Output the data in full and exactly as presented.

(Task inputs Opens)

Calculated properties

## ZrTiN2 (Pmmn), (010) surface, 6.6 Å film
DFT-r2SCAN results
WF: 2.4 eV

## TiTaGe2Si2 (F222), (110) surface, 6.3 Å film
DFT-r2SCAN results
WF: 4.7 eV

## (100)-oriented PtNiGe surface (Pmmn), film thickness 5.6 Å
DFT-PBEsol results
WF: 5.0 eV

## (110)-oriented Mo5As4 surface (I4/m), film thickness 20.3 Å
DFT-r2SCAN results
WF: 4.2 eV

## (001)-oriented anatase iridium dioxide surface (I4_1/amd), film thickness 12.1 Å
DFT-PBEsol results
WF: 5.0 eV

## (110)-oriented CsCl-type MgLa surface, film thickness 11.2 Å
DFT-PBE results
WF: 3.1 eV

## LiCoO2 (P63mc), (11-20) surface, 4.3 Å film
WC results
WF: 4.5 eV
experiment: LiCoO2 (R-3m): work function = 4.36 eV (p-type)

## VSe2 (P-3m1), sheet, 4 layers
PBE+D3(BJ) results
WF: 5.0 eV
experiment: VSe2 (P-3m1): work function = 5 eV (film, 1 layer, 300 K, synchrotron photoemission)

Simulation summary

VMoN2 in P-6m2 by r2SCAN => formation enthalpy -0.86 eV per atom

(Task inputs Closes)

*Solution to this problem:*
Calculated properties

## ZrTiN2 (Pmmn), (010) surface, 6.6 Å film
DFT-r2SCAN results
WF: 2.4 eV

## TiTaGe2Si2 (F222), (110) surface, 6.3 Å film
DFT-r2SCAN results
WF: 4.7 eV

## (100)-oriented PtNiGe surface (Pmmn), film thickness 5.6 Å
DFT-PBEsol results
WF: 5.0 eV

## (110)-oriented Mo5As4 surface (I4/m), film thickness 20.3 Å
DFT-r2SCAN results
WF: 4.2 eV

## (001)-oriented anatase iridium dioxide surface (I4_1/amd), film thickness 12.1 Å
DFT-PBEsol results
WF: 5.0 eV

## (110)-oriented CsCl-type MgLa surface, film thickness 11.2 Å
DFT-PBE results
WF: 3.1 eV

## LiCoO2 (P63mc), (11-20) surface, 4.3 Å film
WC results
WF: 4.5 eV
experiment: LiCoO2 (R-3m): work function = 4.36 eV (p-type)

## VSe2 (P-3m1), sheet, 4 layers
PBE+D3(BJ) results
WF: 5.0 eV
experiment: VSe2 (P-3m1): work function = 5 eV (film, 1 layer, 300 K, synchrotron photoemission)

Simulation summary

VMoN2 in P-6m2 by r2SCAN => formation enthalpy -0.86 eV per atom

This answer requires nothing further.